Using the text below on mapping the sciences, answer these questions in full sentences.
(a) To which experimental tape was Derek de Solla Price allowed access?
(b) According to Crane, who controls the relatively small communities in which the sciences are organized?
(c) In terms of what can rewards in the community be controlled?

▸ **Text shown**:

- - - - -

The metaphor of the sciences as a landscape organized in different disciplines and specialties is an old one, but the idea that this landscape could perhaps be mapped by using aggregated journal-journal relations originated in the mind of the historian of science Derek de Solla Price when he was allowed access to the first experimental tape of the Science Citation Index 1961 (Price, 1965; Garfield & Sher, 1963). Price (1961) had been fascinated with the growth of scientific literature and its organization into journal structures ever since his study of the Philosophical Transactions of the Royal Society from its very beginning in 1665 (Price, 1951).[1]

 

Crane (1969, 1972) argued that the sciences are organized in relatively small communities which are controlled by invisible elites; Zuckerman & Merton (1971) emphasized the importance of the peer-review system in organizing these communities. Rewards in the community can be controlled in terms of reputations (Whitley, 1984). These self-reinforcing structures can be expected to lead to highly codified communications with strong boundaries (Leydesdorff & Van den Besselaar, 1997).

- - - - -

▸ **Provided data**:
Calculated properties

crystal, symmetry, system, theory, remark, result, experiment
tetragonal Ag2CuGa2, I4mm, -, PBEsol, -, formation energy -0.02 eV/atom, -
tetragonal Fe2Ni9Pb, P4/mmm, keeping the Fe2Ni9Ge lattice, MACE-MPA-0 (machine-learned potential), -, shear modulus (Hill average) 101.1 GPa; Young's modulus (Hill average) 268.4 GPa; elastic constant C11 353.2 GPa; elastic constant C12 213.4 GPa; elastic constant C13 212.6 GPa; elastic constant C33 347.4 GPa, -
rhombohedral CdSc2SiO6, R3, -, MACE-MPA-0 (machine-learned potential), -, elastic constant C44 65.84 GPa; Poisson's ratio (Hill average) 0.298; longitudinal speed of sound in a polycrystal 7.270 km/s; transverse speed of sound in a polycrystal 3.901 km/s; elastic Debye temperature 582.3 K, -
orthorhombic HfRh5, Cmmm, at a pressure of 2 GPa, r2SCAN, -, lattice constant a 3.855 Å; lattice constant b 11.71 Å; lattice constant c 3.859 Å; density 13.21 g/cm³; mean distance to the nearest neighbour 2.699 Å; shortest distance from Hf to its first shell of neighbours 2.728 Å, -
tetragonal VCrPt6, P4/mmm, (001) in-plane biaxial strain of +1.5%, r2SCAN, doubtful, energy relative to the unstrained cell 7.000 meV/atom, -
beta-lead monoxide, Pbcm, "+3.6% biaxial strain parallel to (100), zero out-of-plane strain", rev-vdW-DF2, -, "energy relative to the unstrained cell 12.44 meV/atom; mean in-plane stress, positive in tension 2.800 GPa", -
stannite Cu2HgSnS4, -, (001) in-plane biaxial strain of -2%, N12-SX, -, theoretical band gap 0.85 eV, unstrained Cu2HgSnS4 (I-42m): optical gap 0.9 eV (at an unstated temperature)
AlB2-type ScB2, P6/mmm, -, r2SCAN, -, lattice constant a 3.147 Å; lattice constant c 3.533 Å; density 3.649 g/cm³; mean distance to the nearest neighbour 2.056 Å, "a = 3.148, c = 3.515 Å (298 K), density 3.67 g/cm³ (hexagonal)"
Pb2CdSnS4, R-3m, -, HSE06, -, volume 24.4 Å³/atom, -
hexagonal Zr6GaP2, P-62m, (0001) in-plane biaxial strain of +1.5%, r2SCAN, -, volume 19.7 Å³/atom, -
trigonal HgZn5Se4Te2, P31m, -, r²SCAN+D3(BJ), doubtful: it includes the strain energy of another functional's geometry, formation energy -0.63 eV/atom, -
tetragonal ZrIr2Co, P4/mmm, (100) in-plane biaxial strain of -3.6%, WC, -, mean Fermi velocity 4.051 10⁵ m/s, -
Sr2Ag4Si3, I-4m2, -, PET-OMat-S (machine-learned potential), -, shear modulus (Hill average) 25.43 GPa; Young's modulus (Hill average) 66.69 GPa; elastic constant C11 100.7 GPa; elastic constant C12 33.57 GPa; elastic constant C13 39.61 GPa; elastic constant C33 102.6 GPa, -
Co3PdNi4, C2/m, +2% biaxial strain in the (100) plane, AM05, -, theoretical band gap 0.00 eV, -
GeF4, C2/c, -, HSE06+D3, -, density 3.151 g/cm³; mean distance to the nearest neighbour 1.690 Å; β of the conventional cell 117.0 °; mean distance from the Ge site to its 4 nearest neighbours 1.690 Å, GeF4 (phase not stated): density 3.148 g/cm³ (78 K)
Lu2Cu2SrPbS6, Amm2, -, MACE-MPA-0 (machine-learned potential), -, lowest optical phonon at the zone centre (negative if imaginary) 14.15 cm⁻¹, -
orthorhombic VRh, Pmma, -, TPSS, doubtful: it includes the strain energy of another functional's geometry, formation energy -0.33 eV/atom, -
tetragonal WMn4, I4/m, -, MACE-MPA-0 (machine-learned potential), doubtful: it relaxed to a cell whose proportions differ from the given one's by over 8%, formation energy 0.06 eV/atom, -
hexagonal Sn2GePb, P-6m2, -, PBEsol, -, volume 33.1 Å³/atom, -
triclinic C7H9NO2S, P1, at a pressure of 3 GPa, SevenNet-0+D3(BJ) (machine-learned potential), -, volume 8.0 Å³/atom, "C7H9NO2S (P1) at ambient pressure: volume 10.14 Å³/atom (295 K, diffraction)"
trigonal MgZn5SeTe5, P3m1, -, PBEsol, -, volume 27.7 Å³/atom, -
hexagonal Be2Hf, P6/mmm, +1.5% axial strain in the [11-20] direction, r2SCAN, -, mean transverse strain -0.259 %, -
orthorhombic HfTi2C4, Immm, -, r2SCAN, without LO-TO splitting, highest zone-center phonon 784 cm-1, -
tetragonal K2MgCl2I2, I4/mmm, at a pressure of 1 GPa, G0W0+BSE, -, median energy of the optical transitions 8.572 eV, -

r2SCAN meta-GGA predicts that an O atom (neighbours Ga at 1.93 Å (which has 5 O), In at 2.09 Å (5 O), In at 2.11 Å (6 O), In at 2.16 Å (6 O); 3.86 Å from the defect) at interstitial H (charge -1; as H on metal; nearest metals In at 1.9 Å, Zn at 1.9 Å, In at 2.3 Å, Ga at 3.1 Å and In at 3.3 Å) in reduced-density amorphous InGaZnO4 (ρ = 4.75 g cm⁻³) (remark: not checked against measurements; a learned potential made the glass; usually not the lowest form at this charge; includes a lasting rearrangement of the glass; without the cell's charged background, about 0.2 eV higher per unit of positive charge; with the core hole its sign may differ) has an initial-state O 1s core-level binding energy shift relative to the O average in the defect-free film of -0.70 eV and a change in the atom's initial-state O 1s binding energy on introducing the defect of -0.40 eV.
r2SCAN meta-GGA gives TaN (space group P-6m2) (WC-type structure, in compression along [2-1-10], other stresses relaxed) (remark: past the first instability in r2SCAN) a compressive Cauchy stress at a compressive strain of 22% of 283.4 GPa, a compressive Cauchy stress at a compressive strain of 22.8% of 296.6 GPa, a compressive Cauchy stress at a compressive strain of 23.4% of 294.7 GPa, a compressive Cauchy stress at a compressive strain of 24% of 279.1 GPa and a compressive Cauchy stress at a compressive strain of 26% of 273.2 GPa.
r2SCAN meta-GGA gives Si migration by the vacancy mechanism in monoclinic ZrO2 (space group P21/c) (path: the lowest for long-range travel within one plane, on Zr's site, paired with a vacancy of Zr, charge -4) (remark: a rival form or path lies close; not checked against measurements) a diffusion barrier at -1.5% volume change under isotropic (hydrostatic) strain of 4.285 eV, a diffusion barrier at +1.5% volume change under isotropic (hydrostatic) strain of 4.790 eV, a migration energy at +2% biaxial strain in the (001) plane of 4.694 eV, a hopping barrier at ε = -1% under uniaxial stress σ ∥ [100] of 4.532 eV and a hopping barrier at ε = +1% under uniaxial stress σ ∥ [100] of 4.576 eV.
PBE0-D3(BJ)//ωB97X-D3(BJ) gives gas-phase OH⁺ formation via e⁻ + GeCl3(OH) → GeCl3 + OH⁺ + 2e⁻ (remark: not checked against measurements) a 0 K thermochemical limit for the reaction of 16.93 eV.
rev-vdW-DF2 on r²SCAN+rVV10 geometries gives the reaction Si-OH + NH3 → Si-NH2 + H2O of one molecule with one Si-OH bond in a-SiO2 with OH:Si = 1:6 (Si36O75H6 cell) (at a 1.61 Å scissile bond chosen as representative, where the attacked silicon has 4 O ligands and the leaving oxygen binds 1 H and 1 Si at 119° to the bond) (remark: barely checked against measurements; the glass is a bond-switching model; probably about 0.2 eV too low, to judge by coupled cluster on molecules) a barrier height ΔE‡ relative to the infinitely separated molecule and glass of 1.18 eV and a barrier height from the molecule's lowest-energy configuration adjacent to the bond of 1.66 eV.
HSE06 hybrid DFT predicts that V_Ga-Ge_Ga in GaN (gallium nitride) (q = 0, S = 1, approximate C1 symmetry) has a total spin population on the Ga atoms of -0.03 electrons, a total spin population on the Ge atoms of 0.00 electrons and a total spin population on the N atoms of 2.03 electrons.
r²SCAN + Boltzmann transport with a constant mean free path gives YRh2Si2 (yttrium rhodium silicide) (space group No. 139) (cell and coordinates from the r²SCAN meta-GGA) (remark: this method missed its lab check) an apparent carrier concentration from the magnitude of the mean Hall coefficient at 295 K of 1.64 ×10²² cm⁻³ and a μH/λ at 295 K (mean free path λ in nm) of 2.44 cm2/V·s.
a collision-limit estimate on CCSD(T)//PBE0-D3(BJ) gives the gas-phase reaction BiCl2(SH) → BiCl2 + SH (remark: not checked against measurements) a common logarithm of an upper bound on the high-pressure-limit rate constant in s⁻¹ at 200 °C of -7.0, a common logarithm of an upper bound on the high-pressure-limit rate constant in s⁻¹ at 300 °C of -2.7 and a common logarithm of an upper bound on the high-pressure-limit rate constant in s⁻¹ at 400 °C of 0.2.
DFT (LDA) run on Zr6CN (P-31c), phosphorus at the nitrogen position (PN), 1 in 4 (remark: doubtful: it includes the strain energy of another functional's geometry) finished: ΔE_sub = 2.33 eV
BEEF-vdW run on Zr3InCN (P-3m1), neutral nitrogen monovacancy (VN), 36-atom cell, from the pure elements (remark: doubtful: it includes the strain energy of another functional's geometry) finished: formation energy = 3.21 eV
AM05 run on Rb2TlBr3 (Immm), (100) surface, 9.5 Å film finished: EA = 1.15 eV
DFT-HSE06 run on ordered LaCuAl1.5Ga1.5 (C2) finished: volume per atom = 19.4 A^3/atom
DFT-r2SCAN run on Hf-Nb-Mo compound Hf2NbMo3 (R-3m), neutral niobium-on-molybdenum antisite (NbMo), 24-atom cell finished: density of states within about 0.4 eV of the Fermi energy = 0.752 states/eV per atom
HISS run on Ca-Ni compound Ca2Ni (Cmcm), (001)-oriented surface, 6.0 Å film finished: density of states within about 0.2 eV of the Fermi energy = 0.476 states/eV per atom
DFT-PBEsol run on SnGe5 (tin germanide) (Pmm2), antimony at the germanium position (SbGe) (site 4 of 7), 1 in 20 finished: ΔE_sub = 0.64 eV
HISS run on Ru3Co2Ni2 (Cm), (010) surface, 3.9 Å film finished: calculated bandgap energy = 0.00 eV
DFT-r2SCAN run on EuIn4 (C2/m), (110) surface, 8.8 Å film finished: work function = 3.62 eV
r²SCAN+D3(BJ)-ATM run on Ca4IrO6 (calcium iridium oxide) (R-3c), antimony at the iridium position (SbIr), 1 in 4 finished: calculated widest gap in the density of states around EF = 2.649 eV, calculated energy gap between occupied and unoccupied states = 0.000 eV
PET-OMAD-S (machine-learned potential) run on Ti-Ir-Zn compound Ti3Ir2Zn3 (P-62m), neutral native zinc interstitial (Zn_i), 24-atom cell, from the pure elements finished: formation energy = -0.17 eV
DFT (LDA) run on Ta2Se3 (P21/m), (110) surface, 5.9 Å film (remark: doubtful: the gap is so narrow that the bands may be crossed or inverted) finished: calculated Eg (direct) = 0.164 eV
TASK run on NaRaIrH6 (F-43m), neutral Ra vacancy, 36-atom cell finished: calculated widest gap in the density of states around EF = 3.973 eV, calculated energy gap between occupied and unoccupied states = 0.000 eV
DFT-PBEsol run on Nb-Co compound NbCo7 (Fm-3m), neutral cobalt monovacancy (VCo) (next to 12 Co), 32-atom cell finished: density of states within about 0.4 eV of the Fermi energy = 1.194 states/eV per atom, degree of spin polarisation around EF = -47.75 %, net spin magnetic moment per cell = 33.6 μ_B, largest atomic spin magnetic moment = 1.874 μ_B
MS-PBEl run on Sc-Pd-Pb compound Sc2Pd2Pb (P4/mbm) finished: density of states within about 0.4 eV of the Fermi energy = 0.518 states/eV per atom
DFT-r2SCAN run on double perovskite Ba2CdWO6 (Fm-3m), Ga substituting for Cd, 1 in 4 finished: ΔE_sub = 0.96 eV
v2-sregTM run on Sc2Co12P7 (scandium cobalt phosphide) (P-6), neutral cobalt-on-scandium antisite (CoSc) (12-fold site), 42-atom cell finished: net spin magnetic moment per cell = 11.9 μ_B, largest atomic spin magnetic moment = 1.633 μ_B
DFT-HSE06 run on Ti2VC3 (titanium vanadium carbide) (I4/mmm), (100)-oriented surface, 6.0 Å film finished: calculated bandgap energy = 0.00 eV
HISS run on ordered ZrIn0.5Al0.5 (P4/mmm) finished: density of states within about 0.2 eV of the Fermi energy = 0.511 states/eV per atom, Fermi velocity averaged over the Fermi surface = 5.167 10⁵ m/s
rev-vdW-DF2 run on chalcopyrite MgSiP2 (I-42d), Br substituting for P, 1 in 32 finished: calculated widest gap in the density of states around EF = 1.153 eV, calculated energy gap between occupied and unoccupied states = 0.101 eV [experimental value: undoped MgSiP2 (chalcopyrite, I-42d): band gap = 2.34 eV (UV-vis-NIR transmittance)]
DFT-r2SCAN run on Fr2NbBr6 (Fm-3m), (110) surface, 11.4 Å film finished: calculated bandgap energy = 0.00 eV
DFT-PBEsol run on ScPd7As2 (scandium palladium arsenide) (I4/mmm), (100)-oriented surface, 4.0 Å film finished: calculated bandgap energy = 0.00 eV
DFT-r2SCAN run on MgScAu2Si2 (magnesium scandium gold silicide) (P-6m2) finished: density of states within about 0.4 eV of the Fermi energy = 0.296 states/eV per atom
DFT-HSE06 run on Mg2AgInS4 (Cm), (010) surface, 8.1 Å film finished: calculated Eg (direct) = 2.601 eV
DFT-r2SCAN run on HfMoN2 (hafnium molybdenum nitride) (Pnma), (010)-oriented surface, 6.0 Å film finished: mean distance to the closest neighbouring atom = 2.046 Å, z_max − z_min of the slab's atomic positions = 4.526 Å, smallest interatomic separation = 2.001 Å
PBEsol+DMFT run on Mn-Fe-Ni compound MnFe2Ni (R-3m), (11-20)-oriented surface, 3.6 Å film finished: calculated bandgap energy = 0.00 eV
DFT-r2SCAN run on orthorhombic La2CoO4 (Cmce), S substituting for O (6-fold site), 1 in 16 (remark: doubtful) finished: density of states within about 0.4 eV of the Fermi energy = 0.133 states/eV per atom, degree of spin polarisation around EF = -49.62 %, net spin magnetic moment per cell = 9.193 μ_B
DFT-PBEsol run on Ru-Pt-Ni-Al compound RuPtNi2Al2 (P4mm) finished: c33 = 216.7 GPa, c44 = 147.4 GPa, Poisson's ratio (Voigt–Reuss–Hill average) = 0.341, longitudinal wave velocity of the polycrystalline aggregate = 5.495 km/s, transverse elastic wave velocity in the polycrystal = 2.700 km/s, Debye temperature derived from elastic moduli = 388.6 K
OFR2 run on Ta-Mn-Co compound TaMnCo2 (Fm-3m) finished: density of states within about 0.4 eV of the Fermi energy = 0.502 states/eV per atom, degree of spin polarisation around EF = 64.94 %, largest atomic spin magnetic moment = 3.484 μ_B
PET-OMat-S+D3(BJ) (machine-learned potential) run on ordered Al0.25In0.75Br3 (C2) finished: heat of formation = -1.19 eV atom⁻¹
SOGGA run on RuO2 (ruthenium oxide) (P4_2/mnm), phosphorus at the ruthenium position (PRu), 25% P finished: density of states within about 0.4 eV of the Fermi energy = 0.347 states/eV per atom
DFT-r2SCAN run on PdNi2Al3 (P4/mmm), (101) surface, 8.3 Å film finished: work function = 4.49 eV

- - - - -

▸ **Task response**:
(a) Derek de Solla Price was allowed access to the first experimental tape of the Science Citation Index 1961.
(b) According to Crane, these communities are controlled by invisible elites.
(c) Rewards in the community can be controlled in terms of reputations.